How well find life on other planets Aomawa Shields
I am in search of another planet
in the universe where life exists.
I can’t see this planet
with my naked eyes
or even with the most powerful telescopes
we currently possess.
But I know that it’s there.
And understanding contradictions
that occur in nature
will help us find it.
On our planet,
where there’s water, there’s life.
So we look for planets that orbit
at just the right distance
from their stars.
At this distance,
shown in blue on this diagram
for stars of different temperatures,
planets could be warm enough
for water to flow on their surfaces
as lakes and oceans
where life might reside.
Some astronomers focus their time
and energy on finding planets
at these distances from their stars.
What I do picks up where their job ends.
I model the possible
climates of exoplanets.
And here’s why that’s important:
there are many factors
besides distance from its star
that control whether
a planet can support life.
Take the planet Venus.
It’s named after the Roman goddess
of love and beauty,
because of its benign,
ethereal appearance in the sky.
But spacecraft measurements
revealed a different story.
The surface temperature is close
to 900 degrees Fahrenheit,
500 Celsius.
That’s hot enough to melt lead.
Its thick atmosphere, not its distance
from the sun, is the reason.
It causes a greenhouse effect on steroids,
trapping heat from the sun
and scorching the planet’s surface.
The reality totally contradicted
initial perceptions of this planet.
From these lessons
from our own solar system,
we’ve learned that a planet’s atmosphere
is crucial to its climate
and potential to host life.
We don’t know what the atmospheres
of these planets are like
because the planets are so small
and dim compared to their stars
and so far away from us.
For example, one of the closest planets
that could support surface water –
it’s called Gliese 667 Cc –
such a glamorous name, right,
nice phone number for a name –
it’s 23 light years away.
So that’s more than 100 trillion miles.
Trying to measure
the atmospheric composition
of an exoplanet passing
in front of its host star is hard.
------
_PROBLEM DETAILS_
According to the talk on finding life on other planets, what is the reason Venus has such a hot surface?
------
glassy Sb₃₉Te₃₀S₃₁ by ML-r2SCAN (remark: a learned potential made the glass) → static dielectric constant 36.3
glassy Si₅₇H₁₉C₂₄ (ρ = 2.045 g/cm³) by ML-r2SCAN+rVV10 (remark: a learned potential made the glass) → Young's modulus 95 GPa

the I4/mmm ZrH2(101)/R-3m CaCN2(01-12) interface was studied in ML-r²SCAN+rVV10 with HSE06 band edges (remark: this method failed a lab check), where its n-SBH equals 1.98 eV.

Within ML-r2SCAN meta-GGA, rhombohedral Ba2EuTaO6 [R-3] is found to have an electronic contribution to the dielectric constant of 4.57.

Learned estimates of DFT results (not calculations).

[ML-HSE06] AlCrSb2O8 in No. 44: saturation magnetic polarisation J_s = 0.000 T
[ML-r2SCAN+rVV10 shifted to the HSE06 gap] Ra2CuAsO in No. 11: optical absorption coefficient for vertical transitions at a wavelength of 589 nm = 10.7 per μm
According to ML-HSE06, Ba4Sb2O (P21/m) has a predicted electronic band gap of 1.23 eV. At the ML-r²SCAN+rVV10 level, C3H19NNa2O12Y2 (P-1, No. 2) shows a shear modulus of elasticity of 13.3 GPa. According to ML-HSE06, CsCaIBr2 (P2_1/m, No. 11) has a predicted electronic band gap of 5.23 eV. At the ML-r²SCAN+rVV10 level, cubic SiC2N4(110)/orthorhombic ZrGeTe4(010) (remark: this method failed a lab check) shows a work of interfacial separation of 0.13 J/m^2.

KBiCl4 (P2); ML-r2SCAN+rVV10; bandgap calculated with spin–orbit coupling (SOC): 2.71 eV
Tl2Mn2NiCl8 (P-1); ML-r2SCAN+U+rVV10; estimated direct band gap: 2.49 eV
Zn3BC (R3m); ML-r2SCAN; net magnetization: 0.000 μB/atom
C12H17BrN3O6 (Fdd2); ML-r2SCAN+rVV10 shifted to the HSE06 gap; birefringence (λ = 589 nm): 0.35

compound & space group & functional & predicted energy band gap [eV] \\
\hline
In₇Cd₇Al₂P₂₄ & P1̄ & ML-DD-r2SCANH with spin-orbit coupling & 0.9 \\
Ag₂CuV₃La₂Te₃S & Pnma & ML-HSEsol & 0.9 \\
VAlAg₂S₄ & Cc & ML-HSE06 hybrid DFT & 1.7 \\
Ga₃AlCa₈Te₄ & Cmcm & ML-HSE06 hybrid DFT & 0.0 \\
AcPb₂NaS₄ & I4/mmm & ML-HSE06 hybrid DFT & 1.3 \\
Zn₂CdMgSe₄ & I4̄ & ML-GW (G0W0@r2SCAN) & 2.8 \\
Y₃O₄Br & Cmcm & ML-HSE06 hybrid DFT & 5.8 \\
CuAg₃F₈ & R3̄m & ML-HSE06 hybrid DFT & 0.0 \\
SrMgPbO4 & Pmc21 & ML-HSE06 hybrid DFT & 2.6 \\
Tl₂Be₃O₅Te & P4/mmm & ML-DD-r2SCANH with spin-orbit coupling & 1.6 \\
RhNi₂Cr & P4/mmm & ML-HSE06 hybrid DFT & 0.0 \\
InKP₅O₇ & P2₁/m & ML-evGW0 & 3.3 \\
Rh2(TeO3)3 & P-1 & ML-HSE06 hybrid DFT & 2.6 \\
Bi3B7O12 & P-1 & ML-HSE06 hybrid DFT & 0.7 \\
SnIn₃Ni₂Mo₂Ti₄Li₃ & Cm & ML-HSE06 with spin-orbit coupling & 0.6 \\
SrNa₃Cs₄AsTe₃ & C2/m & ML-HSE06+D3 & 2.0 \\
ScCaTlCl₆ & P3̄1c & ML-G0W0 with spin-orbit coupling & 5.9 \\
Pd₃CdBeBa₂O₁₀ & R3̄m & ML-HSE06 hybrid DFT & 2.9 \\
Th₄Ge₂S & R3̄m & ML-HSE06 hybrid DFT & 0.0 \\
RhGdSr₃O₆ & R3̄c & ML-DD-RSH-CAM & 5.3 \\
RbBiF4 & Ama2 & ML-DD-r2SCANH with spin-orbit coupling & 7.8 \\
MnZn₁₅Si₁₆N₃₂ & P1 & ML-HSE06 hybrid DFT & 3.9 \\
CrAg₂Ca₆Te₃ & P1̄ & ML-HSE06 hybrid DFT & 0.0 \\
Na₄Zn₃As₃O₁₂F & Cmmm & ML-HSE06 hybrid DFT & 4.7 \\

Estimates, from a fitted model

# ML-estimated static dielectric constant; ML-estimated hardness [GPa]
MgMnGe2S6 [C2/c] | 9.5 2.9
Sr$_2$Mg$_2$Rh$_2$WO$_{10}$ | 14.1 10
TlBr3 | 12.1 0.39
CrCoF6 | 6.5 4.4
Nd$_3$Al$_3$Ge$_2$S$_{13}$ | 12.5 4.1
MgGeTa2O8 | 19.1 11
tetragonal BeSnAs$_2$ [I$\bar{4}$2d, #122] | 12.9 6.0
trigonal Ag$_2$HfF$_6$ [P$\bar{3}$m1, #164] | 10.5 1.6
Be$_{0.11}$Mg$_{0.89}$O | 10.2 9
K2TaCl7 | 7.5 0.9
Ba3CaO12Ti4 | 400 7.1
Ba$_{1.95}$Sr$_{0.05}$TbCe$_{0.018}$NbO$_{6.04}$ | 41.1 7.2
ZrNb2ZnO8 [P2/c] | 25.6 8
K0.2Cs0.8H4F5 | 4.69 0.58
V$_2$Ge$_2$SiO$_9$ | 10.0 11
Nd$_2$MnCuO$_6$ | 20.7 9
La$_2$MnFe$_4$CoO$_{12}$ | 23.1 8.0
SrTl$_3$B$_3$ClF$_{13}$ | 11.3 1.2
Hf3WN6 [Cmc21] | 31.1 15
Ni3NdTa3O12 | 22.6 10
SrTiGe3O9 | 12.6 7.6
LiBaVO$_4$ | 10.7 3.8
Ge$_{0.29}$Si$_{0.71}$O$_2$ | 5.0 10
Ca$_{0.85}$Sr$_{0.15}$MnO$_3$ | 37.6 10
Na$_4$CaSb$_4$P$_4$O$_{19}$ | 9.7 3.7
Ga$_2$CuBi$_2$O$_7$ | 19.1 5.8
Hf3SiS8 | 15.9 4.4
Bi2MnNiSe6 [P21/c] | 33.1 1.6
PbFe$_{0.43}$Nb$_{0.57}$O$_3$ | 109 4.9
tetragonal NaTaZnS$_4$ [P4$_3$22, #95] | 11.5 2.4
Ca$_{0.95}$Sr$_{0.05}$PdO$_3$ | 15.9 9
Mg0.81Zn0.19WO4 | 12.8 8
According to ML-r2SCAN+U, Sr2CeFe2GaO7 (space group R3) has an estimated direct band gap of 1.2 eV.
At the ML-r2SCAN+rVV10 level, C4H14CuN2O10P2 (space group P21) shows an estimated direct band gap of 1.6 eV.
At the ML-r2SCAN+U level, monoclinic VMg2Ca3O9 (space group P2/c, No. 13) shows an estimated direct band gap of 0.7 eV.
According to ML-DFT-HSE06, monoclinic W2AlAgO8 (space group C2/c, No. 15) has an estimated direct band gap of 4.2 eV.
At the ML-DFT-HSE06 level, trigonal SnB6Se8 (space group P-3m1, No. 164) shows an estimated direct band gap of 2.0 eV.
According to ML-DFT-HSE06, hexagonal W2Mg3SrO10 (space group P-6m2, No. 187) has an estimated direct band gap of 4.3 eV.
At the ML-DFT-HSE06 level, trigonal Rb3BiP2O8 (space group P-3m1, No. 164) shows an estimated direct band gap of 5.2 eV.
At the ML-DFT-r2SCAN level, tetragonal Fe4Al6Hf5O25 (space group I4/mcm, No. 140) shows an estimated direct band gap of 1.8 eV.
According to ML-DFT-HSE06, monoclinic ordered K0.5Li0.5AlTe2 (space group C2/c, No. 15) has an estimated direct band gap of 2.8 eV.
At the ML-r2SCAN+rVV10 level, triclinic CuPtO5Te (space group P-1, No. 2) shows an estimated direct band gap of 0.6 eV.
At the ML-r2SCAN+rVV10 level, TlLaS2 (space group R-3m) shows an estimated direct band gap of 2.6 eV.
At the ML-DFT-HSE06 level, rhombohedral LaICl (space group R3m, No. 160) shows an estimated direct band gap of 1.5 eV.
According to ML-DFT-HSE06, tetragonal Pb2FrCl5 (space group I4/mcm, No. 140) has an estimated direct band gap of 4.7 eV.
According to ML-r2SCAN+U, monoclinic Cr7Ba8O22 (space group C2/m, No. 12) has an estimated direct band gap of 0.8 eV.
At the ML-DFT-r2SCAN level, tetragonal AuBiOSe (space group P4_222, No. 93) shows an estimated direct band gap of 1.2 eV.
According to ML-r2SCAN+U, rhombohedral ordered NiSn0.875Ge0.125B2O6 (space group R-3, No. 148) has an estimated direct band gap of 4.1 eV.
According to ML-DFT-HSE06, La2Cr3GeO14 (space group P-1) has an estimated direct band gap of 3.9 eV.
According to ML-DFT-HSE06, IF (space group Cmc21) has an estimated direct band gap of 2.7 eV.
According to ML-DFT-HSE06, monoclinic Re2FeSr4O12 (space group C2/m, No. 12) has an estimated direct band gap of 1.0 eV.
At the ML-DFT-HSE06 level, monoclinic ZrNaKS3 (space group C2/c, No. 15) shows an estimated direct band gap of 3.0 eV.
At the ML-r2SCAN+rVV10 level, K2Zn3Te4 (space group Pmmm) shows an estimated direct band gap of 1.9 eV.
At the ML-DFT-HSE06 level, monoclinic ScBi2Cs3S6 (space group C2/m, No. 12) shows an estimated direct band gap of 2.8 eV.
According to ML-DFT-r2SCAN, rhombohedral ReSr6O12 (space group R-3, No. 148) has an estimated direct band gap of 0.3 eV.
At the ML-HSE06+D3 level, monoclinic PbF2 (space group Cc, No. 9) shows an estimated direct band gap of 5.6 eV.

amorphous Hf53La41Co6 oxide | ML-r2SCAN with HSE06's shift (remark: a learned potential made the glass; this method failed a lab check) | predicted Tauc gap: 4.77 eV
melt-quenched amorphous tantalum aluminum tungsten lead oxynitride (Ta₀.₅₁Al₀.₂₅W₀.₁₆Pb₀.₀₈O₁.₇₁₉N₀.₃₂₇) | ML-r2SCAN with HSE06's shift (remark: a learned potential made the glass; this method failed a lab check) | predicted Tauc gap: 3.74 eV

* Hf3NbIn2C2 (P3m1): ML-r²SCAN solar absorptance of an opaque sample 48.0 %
------
_ANSWER SECTION_
Its thick atmosphere, which causes a greenhouse effect that traps heat from the sun.